Two of former President Joe Biden’s close aides are appearing before federal lawmakers this week amid a congressional probe into Biden’s mental faculties and use of the autopen.

The Committee…

Two of former President Joe Biden’s close aides are appearing before federal lawmakers this week amid a congressional probe into Biden’s mental faculties and use of the autopen.

The Committee on Oversight and Government Reform scheduled an interview with former Biden counselor Steve Ricchetti on Wednesday, and will interview former senior advisor Mike Donilon on Thursday. 

“Two more of Biden’s closest aides are lawyered up and sitting down with us for transcribed interviews as our probe into his mental fitness moves forward,” the committee wrote on X on Wednesday. “The cover-up isn’t holding.”

Ricchetti was adamant in his interview that during all of Biden’s time in office, he believed the former president was “fully capable” of exercising his executive duties. “Neither I, nor anyone else, usurped President Biden’s constitutional duties, which he faithfully and fully carried out each and every day,” he said, according to a statement obtained by The Hill. 
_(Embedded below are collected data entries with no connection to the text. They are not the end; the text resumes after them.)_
Calculated properties

Within DFT (PBE), Nd4Te3S4 in C2/m (remark: 4f moments left out) is found to have a net magnetic moment μ of 0.00 μB/atom.

Within DFT (PBEsol), Li₂AuBi in F4̄3m is found to have a net magnetic moment μ of 0.00 μB/atom.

DFT results

## Sc$_{10}$Sb$_3$As$_5$Se$_2$ in Pm
PET-OMAD-S (machine-learned potential) results
shear modulus (Hill average): 48.48 GPa
Young's modulus (Hill average): 121.0 GPa
highest zone-centre vibration of the computed cell: 284.1 cm⁻¹
energy of mixing from Sc5Sb4Se and Sc5As4Se in the I4/m structure: 23.52 meV/atom
Poisson's ratio (Hill average): 0.248
longitudinal speed of sound in a polycrystal: 5.239 km/s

Computed values

When Sc2GaAlO6 in #146 (sheared by +1.5% between the [0001] and [1-100] axes) is calculated with DFT-PBEsol (remark: doubtful), the orientationally averaged effective hole mass (harmonic average) is 1.546 m0.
Sr2FeReO6 (I4/m), (100) surface, 5.5 Å film
functional: r2SCAN
magnetization M: 0.50 Bohr magnetons per atom

tetragonal YAgIn$_{5}$ (P4/mmm, No. 123), substitutional Zn on the In site (12-fold site), 1 in every 20 substituted
functional: PET-MAD-S 1.6 (machine-learned potential)
substitution energy E$_{sub}$: 0.18 eV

| formula | system | method | remark | result |
|---|---|---|---|---|
| the reaction CoCp(CO)2* → CoCp(CO)* + CO* on Al/Co-terminated CoAl(110) | - | optB88-vdW//rev-vdW-DF2 | this method puts whole depositions too far uphill; the program warned about an electronic state | energy change of the surface reaction, each species adsorbed on its own -0.72 eV |
| HF-mediated Sn–O bond scission in the SnO₂ model cluster Sn(OH)₃-OSn(OH)₃ in water | 3 additional explicit waters, etchant concentration 1 mol/L, via initial coordination of the entering group to the metal | ωB97M-V/SMD//B3LYP-D4 | this method missed its lab check; includes the metal's uptake of water; the metal may hold too few waters; forms with a further bridge, which can be much lower, were left out | electronic energy ΔE of the prereaction complex referenced to the free reactants -144.7 kJ/mol; electronic energy ΔE of transition state 1 (2 hydrogen transfers and Sn–F bond formation) referenced to the free reactants -125.2 kJ/mol; ΔEel of the intermediate vs. separated reactants (scissile bond intact, new non-aqua ligand on the metal) -190.7 kJ/mol; electronic energy ΔE of the second TS (rupture of the Sn–O bond) measured from the separated reactants -144.0 kJ/mol; product complex (PC) electronic energy relative to infinitely separated reactants -159.8 kJ/mol |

At the r2SCAN+rVV10 level, LaZrAs2 (lanthanum zirconium arsenide) [No. 166] shows an in-plane ρλ product of 17.00 10⁻¹⁶ Ω m² and an out-of-plane (c-axis) ρλ product of 18.67 10⁻¹⁶ Ω m².
According to r2SCAN+D3(BJ), YVS4 (yttrium vanadium sulfide) [No. 2] (remark: doubtful) has a hole effective mass (harmonic mean over directions) of 1.521 m0.
At the PBEsol level, Cd4HgZnS6 [P3m1] (remark: without LO-TO splitting) shows a highest phonon wavenumber at q = 0 (without LO–TO splitting) of 320 cm^-1.
At the PBEsol level, Ge2Sn [No. 129] shows a D_calc of 6.769 g cm⁻³, a nearest-neighbor distance averaged over all atoms of 2.910 Å, a unit-cell parameter a of 4.088 Å, a c of 7.749 Å and an average Ge-site bond length (first coordination sphere) of 3.008 Å.
At the r2SCAN level, zinc silicon diarsenide (ZnSiAs2) [No. 160] ((11-20) plane strained biaxially by +2%) (remark: without LO-TO splitting) shows a highest phonon wavenumber at q = 0 (without LO–TO splitting) of 426 cm^-1.
At the MACE-MPA-0 (machine-learned potential) level, MgYNO [No. 123] shows a heat of formation of -2.1 eV/atom.
At the r2SCAN+SOC level, VMoN (vanadium molybdenum nitride) [No. 129] (in the TaMoN lattice) shows a N(E) within ~0.2 eV of E_F of 0.616 states/eV per atom.
At the MS-B86bl level, Hf3SSe2Te3 [No. 156] (ε_biax = -4.5% in the (0001) plane, all other strains zero) shows a N(E) within ~0.2 eV of E_F of 0.262 states/eV per atom.
At the PBEsol level, tricalcium diarsenide (Ca3As2) [No. 164] shows a mean atomic volume of 27 Å³ per atom.
At the PET-OMAD-S (machine-learned potential) level, CuIn2AsTe2 [No. 119] shows a bulk elastic modulus of 50 GPa.
At the r2SCAN+D3(BJ)-ATM level, Nb4TeSe [No. 74] shows a mean atomic volume of 21 Å³ per atom.
According to MS2, CoAuIn3 intermetallic [No. 156] (pressure: 3 GPa) has a mean atomic volume of 19 Å³ per atom.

detailed balance with unit sticking on r²SCAN+rVV10//rev-vdW-DF2 predicts that CH3CCC(CH3)O on the Co/Si-terminated (110) surface of CoSi2 (remark: the same calculation in rev-vdW-DF2 missed its lab check on binding energies) has a log10 k_des (s⁻¹) at 200 °C of -15.7, a log10 k_des (s⁻¹) at 300 °C of -9.4 and a log10 k_des (s⁻¹) at 400 °C of -5.1.
r²SCAN on HSE06 geometries predicts that nickel replacing gallium (Ni_{Ga}) in hexagonal GaN (q = 0, S = 3/2, approximately C_3v symmetry) has a total gallium spin population of 0.06 electrons, a total nitrogen spin population of 1.10 electrons and a total nickel spin population of 1.84 electrons.
LAK ΔSCF on r²SCAN geometries gives the nearest metal to an H on metal at an O vacancy holding one H (charge -1; with two electrons trapped on metals) in amorphous mixed oxide of indium, gallium and zinc in the atomic proportions 3:1:1 (remark: not checked against measurements; a learned potential made the glass; most sites may ionize in a larger cell; most sites are probably less stable than at charge +1) a 1σ spread of the Zn 2p core-level binding-energy shift over 5 sites where that atom is Zn of 0.49 eV.
r²SCAN + a Boltzmann size-effect model gives AlAu in P2_1/m, no. 11 (monocrystalline with (001) top facet, current flow along [010], zero surface specularity) (remark: not checked against measurements; its bulk resistivity comes from a calculation that missed its lab check) a ρ_film (5 nm, 295 K) of 25.1 micro-ohm cm, a ρ_film (10 nm, 295 K) of 20.1 micro-ohm cm and a ρ_film (20 nm, 295 K) of 17.3 micro-ohm cm.
r²SCAN on r²SCAN+rVV10 geometries predicts that a Mo atom (bonded to 6 C) of intact adsorbed Mo(CO)6 on surface-fluorinated (-111)-oriented monoclinic HfO2 (fluorine areal density 18.3 nm⁻²) (coverage 0.76 × 10¹⁴ cm⁻²) (remark: the surface is metastable, as it has a lower form; a bond of the surface opens) has a net Bader charge of the molybdenum atom in the ground state of 1.41 e, a q_Bader(Mo) with the core hole (hole charge included) of 1.12 e and an adsorbate Bader electron gain in the core-hole state (overstates charge transfer) of 0.05.
r²SCAN+rVV10 predicts that an inhibitor layer of bis(dimethylamino)dimethylsilane (bound by SiMe2(NMe2)2 + H* → SiC4H12N* + C2H7N) on amorphous Al2O3 surface with an OH density of 7.2 nm⁻² (lateral cell area: 1.11 nm²) (remark: this method missed its lab check on layers' densities and losses; one patch of a glass that a learned potential made; the slab has a lower form) has a reaction energy per molecule for raising the grafting density from 0 to 0.9 nm⁻² of -1.38 eV.
transition-state theory on rev-vdW-DF2//r²SCAN+rVV10 (no better than guessing on published processes) predicts that the initial uptake of bis(cyclopentadienyl)ruthenium after the inhibitor ethanol (100 Pa; a layer with a one-molecule gap in each cell wherever it stays) on TiN(100) (bare) versus OH-terminated a-SiO2 at 4.1 per nm² (precursor partial pressure 10 Pa) (remark: this method missed its lab check on sticking probabilities; first steps on ideal surfaces, not a film's selectivity; one patch of a glass that a learned potential made; the limits are for a further step that takes 1 s or no time; the slab has a lower form; this approach missed its lab check on selectivity; uptake on TiN(100) may be too low) has a lower limit of the base-10 logarithm of the rate of uptake on TiN(100) relative to that on SiO2 at 150 °C of -19.6, a lower limit of the base-10 logarithm of the rate of uptake on TiN(100) relative to that on SiO2 at 250 °C of -19.1, a lower limit of the base-10 logarithm of the rate of uptake on TiN(100) relative to that on SiO2 at 350 °C of -18.6, an upper limit of log10 of the uptake rate on TiN(100) over that on SiO2 at 150 °C of -7.8, an upper limit of log10 of the uptake rate on TiN(100) over that on SiO2 at 250 °C of -7.1 and an upper limit of log10 of the uptake rate on TiN(100) over that on SiO2 at 350 °C of -6.6.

Calculated properties

cubic RbMgRhH6 (space group F-43m) by DFT (r2SCAN) => volume 11.5 Å³ per atom
tetragonal ordered Ba0.5Sr0.5ZnSi0.75Ge0.25 (space group I4mm) by DFT (PBEsol) => volume 23.7 Å³ per atom
rhombohedral ordered HfPtGe0.5Sn0.5 (space group R3m) by r2SCAN+D3(BJ)-ATM => volume 20.1 Å³ per atom
cubic SiPt (space group Pm-3m) by rev-vdW-DF2 => volume 14.5 Å³ per atom [experiment: SiPt (Pnma): volume = 14.79 Å³/atom (diffraction)]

Ricchetti further insisted there was no coordinated effort to hide Biden’s mental state from the public. He said he was “not aware of any effort by any member of the White House staff to usurp the President’s authority to make decisions or to sign important documents without his knowledge.”

For nearly a year, the Oversight Committee has been investigating the role former Biden staffers and White House insiders could have played in “possibly usurping authority from former President Joe Biden” and potentially “hiding his rapidly worsening mental and physical faculties,” lawmakers wrote in a June letter requesting Ricchetti’s appearance.

The committee said it is seeking to find out who was making decisions behind the scenes and exercising the executive’s authority, “possibly without former President Biden’s consent.”

Ricchetti, as one of Biden’s closest advisors, had an “eye-witness account of former President Biden’s decline,” the letter added. “According to a report, you were part of a group of insiders who implemented a strategy to minimize ‘the president’s age-related struggles.’” The committee noted that if White House aides were attempting to hide Biden’s condition, Congress might need to take legislative action.

In a similar letter issued to Donilon, who will appear before the committee on Thursday, lawmakers said the former senior advisor was reportedly to blame for “erecting a wall between the former president and senators ‘to shield Biden from bad information.’”

Both Ricchetti and Donilon are interviewing with the committee voluntarily, rather than being subpoenaed. Several other former aides are expected to testify in August and September, CNN reported, while others have invoked the Fifth Amendment to avoid self-incrimination. 

Biden has insisted he was the one making decisions during his presidency, including decisions about executive orders, signing legislation, and pardons, and calling any suggestion otherwise “ridiculous and false.”

His comments came in response to an executive order by President Donald Trump in June, which directed the counsel to the president and Attorney General Pam Bondi to investigate whether there was a conspiracy to “deceive the public about Biden’s mental state and unconstitutionally exercise the authorities and responsibilities of the President.”